As the weeks went on, more and more tables were set up. It became a mixture of Glyndebourne and Glastonbury. A beautiful setting for a diamond wedding anniversary. Here are some of the dishes we made:

Stuffed peppers
Ingredients
- 200 g rice, couscous, bulghar wheat, You can buy quick cook or packaged to shorten cooking time
- 400 ml vegetable stock if making rice or bulghar wheat and 200ml for couscous
- pinch saffron, ground finely in a pestle and mortar
- 4 tbsps Olive oil
- 4 shallots, finely chopped
- 4 cloves garlic, finely minced
- bunch flat leaf parsley
- sea salt
- 2 preserved lemons, finely chopped
- large handful apricots, roughly chopped, Optional: marinate/soak in sherrry
- handful pinenuts
- 50 ml olive oil
- 6 yellow, orange or red peppers whole, cut off the tops, keep as hats, remove inner seeds and pith
Instructions
- Cook the grain you are going to stuff the vegetables with, using the vegetable stock. In fact slightly undercook it.
- Mix the cooked grain with the saffron
- Heat a frying pan with the olive oil
- Add the shallots, garlic to the olive oil, fry until golden.
- Preheat the oven to 180C
- Mix this with the grain, the preserved lemons, parsley, the apricots, the pine nuts, the salt.
- Put the peppers into an oiled baking tin, remove the hats and stuff the peppers with the mixture.
- Add some olive oil to the peppers, replace the hats and bake for 40 minutes
- Remove from the oven and serve.

Caponata
Ingredients
- 100 ml olive oil
- 1 brown onion, sliced
- 2 aubergines, medium, sliced
- 2 red peppers, cored, sliced
- 1 yellow peppers, cored, sliced
- 3 bay leaves
- 2 cloves garlic, crushed
- 100 g olives, pitted, green or black
- 3 tbsp capers
- 3 tbsp sherry vinegar
- sea salt, to taste
- jar roasted or marinated artichoke hearts, to garnish
- handful fresh basil leaves, to garnish
Instructions
- Prepare the vegetables.
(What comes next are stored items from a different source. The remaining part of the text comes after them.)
DFT results

Compound & Symmetry & Case & Theory & Remark & Result & measured \\
\hline
HfMn$_2$P$_2$ & - & (100)-oriented film, thickness t ≈ 8 Å (ordered-cell indices), Re substitution at the outermost Mn sites & DFT-r2SCAN & - & workfunction 4.66 eV & - \\
La$_2$Zn$_5$Al$_3$ & No. 115 & neutral lanthanum monovacancy, 40-atom simulation cell & DFT-HSE06 & - & average DOS within approximately ±0.4 eV of the Fermi level 0.368 states/eV per atom & - \\
RhAg$_8$ & No. 139 & neutral silver monovacancy (next to 11 Ag and 1 Rh), in the rhodium-rich limit, using a cell of 27 atoms & SG4 & doubtful: it includes the strain energy of another functional's geometry & formation energy 1.50 eV & - \\
24R-silicon carbide & - & lithium substituting for silicon (site 4 of 8), 3.12% Li doping & DFT-HSE06 & doubtful: the moment doesn't fit the electron count, so bands are partly filled on this k-mesh & calculated widest band gap in the vicinity of the Fermi level 0.674 eV; calculated occupied-unoccupied gap 0.000 eV; net spin magnetic moment per cell 1.5 μB; largest atomic spin magnetic moment 0.337 μB & undoped SiC (24R, R3m): band gap = 2.73 eV (8 K, exciton energy gap) \\
titanium ditelluride (TiTe$_2$) & No. 186 & atomically thin sheet, 1L nanosheet & r²SCAN+D3(BJ) & - & workfunction 4.92 eV & TiTe2 (1T-CdI2 type, P-3m1): work function = 5.5 eV ((001) face, very-low-energy electron diffraction) \\
chalcopyrite silver aluminium sulfide & - & nickel substituting for silver, 1 in every 8 substituted & r²SCAN+rVV10 & - & net spin magnetic moment per cell 1 μB; largest atomic spin magnetic moment 0.889 μB & - \\
VMoP$_2$ & No. 164 & - & DFT-PBEsol & - & formation enthalpy -0.83 eV atom⁻¹ & - \\
W$_2$Fe$_3$Si & No. 194 & - & DFT-PBEsol & - & calculated electronic band gap 0.00 eV & - \\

Put a deep frying pan with the olive oil on medium heat on the stove
- Fry the onions until soft, then add the aubergine and peppers, until soft, the edges caramelised.
- Add the bay leaves, garlic, olives, capers
- Add the vinegar and sea salt to taste
- Garnish with artichokes, basil leaves

Watermelon, feta and mint ‘pizza’
Ingredients
- 1 watermelon, cut into 2cm thick triangles
- 100 g feta cheese, cut into squares
- handful fresh mint leaves
Instructions
- Assemble the watermelon wedges as pictured.
To say the French are not friendly is an understatement. Do they think it is cool? Or do they really feel so miserable?
We drove home and nearing Calais someone smiled at me and I knew they were not French. Give me Italy every time.